You could bathe at home, if you were rich, but you would miss out on a lot of social life if you did. Actually, it was at an earlier time that Romans had private baths (lavatrinae) in the house. The public bath was an idea borrowed, like so many others, from the Greeks. Although it was the mother of the emperor Augustus who started the fashion for the nobility of attending public bath houses, in truth and in fact everyone went.
There were different kinds of public baths, but in general they were well-lighted, with large windows, and became more and more elegant. Many were free, for the poor, but the charge at most baths was only the smallest coin (although women paid twice as much as men). Some had separate chambers for men and women, some had separate hours, and there were some baths where everyone bathed together. This was not considered respectable, even though people wore garments like swimsuits (unless they and the establishment were REALLY of questionable character). Women could be attended in the bath by male slaves and massaged by them afterwards.
Generally, you went to the baths after the midday meal and siesta around 2 or 3 p.m. So Trimalchio and his friends are going much later (just before dinner), trying no doubt to sober up.

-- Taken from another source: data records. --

Computed values

Calculations on Cr3FePd12 [P4/mmm, no. 123] with DFT-r2SCAN yield a net magnetization of 0.0 μB/atom.

With DFT-r2SCAN, we obtain for Hf3NbMn4 [Pmmm, no. 47] a net magnetization of 0.8 μB/atom.

With r²SCAN+rVV10, we obtain for C2H8Cl2CoN4S2 [Cc, no. 9] a net magnetization of 0.2 μB/atom.

Calculations on LaCe2Cu2Al7 [R-3m, no. 166] with DFT-r2SCAN yield a net magnetization of 0.0 μB/atom.

With DFT-r2SCAN, we obtain for La6MnSn2S14 [P3] a net magnetization of 0.2 μB/atom.

Calculations on CsBa2Cr2F11 [I4/mmm] with r²SCAN+U yield a net magnetization of 0.0 μB/atom.

Calculations on La2TiVO6 [P21/c] with r²SCAN+U yield a net magnetization of 0.0 μB/atom.

Calculations on La4Mg5 [I4/mmm, no. 139] with DFT-r2SCAN yield a net magnetization of 0.0 μB/atom.

Calculations on LaScGa [Pnma, no. 62] with DFT-r2SCAN yield a net magnetization of 0.0 μB/atom.

With r²SCAN+rVV10, we obtain for TcBr2 [C2/m, no. 12] a net magnetization of 0.0 μB/atom.

Calculations on Ba2SrAg [Cmcm, no. 63] with DFT-r2SCAN yield a net magnetization of 0.1 μB/atom.

Calculations on Ti2Cr [Cmcm, no. 63] with DFT-r2SCAN yield a net magnetization of 0.0 μB/atom.

With r²SCAN+rVV10, we obtain for K3LaNp2Te6 [C2/m] a net magnetization of 0.7 μB/atom.

Calculations on Tl3Cu2O4 [C2/c, no. 15] with DFT-r2SCAN yield a net magnetization of 0.0 μB/atom.

With r²SCAN+U+rVV10, we obtain for Cs3W2NCl10 [I4/mmm, no. 139] a net magnetization of 0.0 μB/atom.

With DFT-r2SCAN, we obtain for Hf2Mn7 [C2/m, no. 12] a net magnetization of 0.2 μB/atom.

Computed values

Calculations on Fe2Rh5Pt (space group No. 139) with BLYP+SOC yield a magnetic moment of 1.0 μB per atom.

When you went to the baths, first you entered a waiting room. Next there was a changing room, with shelves. Then you entered the tepidarium, or warm room, which was also equipped with shelves to hold towels, oil, and the strigil. After the warm room, logically, you went into the hot room (caldarium), which was kept at a lower temperature for the women. In the caldarium, there was a tank of water for bathing and a fountain for your hands and face. First you soaked, then you were rubbed with oil (by yourself or a slave), and then the oil and dirt were scraped off with a strigil. (There was no soap.) Then you went back to the tepidarium, and after that to the cold plunge (frigidarium). Then you toweled off and returned through the tepidarium to the changing room.
But there was much more to the baths than simply getting clean, or even keeping cool in the Mediterranean climate. Men's baths had places to exercise, and women's baths had beauty parlors. There were cafés nearby for both sexes. The public baths were luxurious recreation centers, including gymnasia, libraries, gardens, art galleries, covered walks, terraces, and shops. Under the emperor Nero, there were nearly 1,000 baths in Rome. Seneca lived over a small bath house and complained of the noise.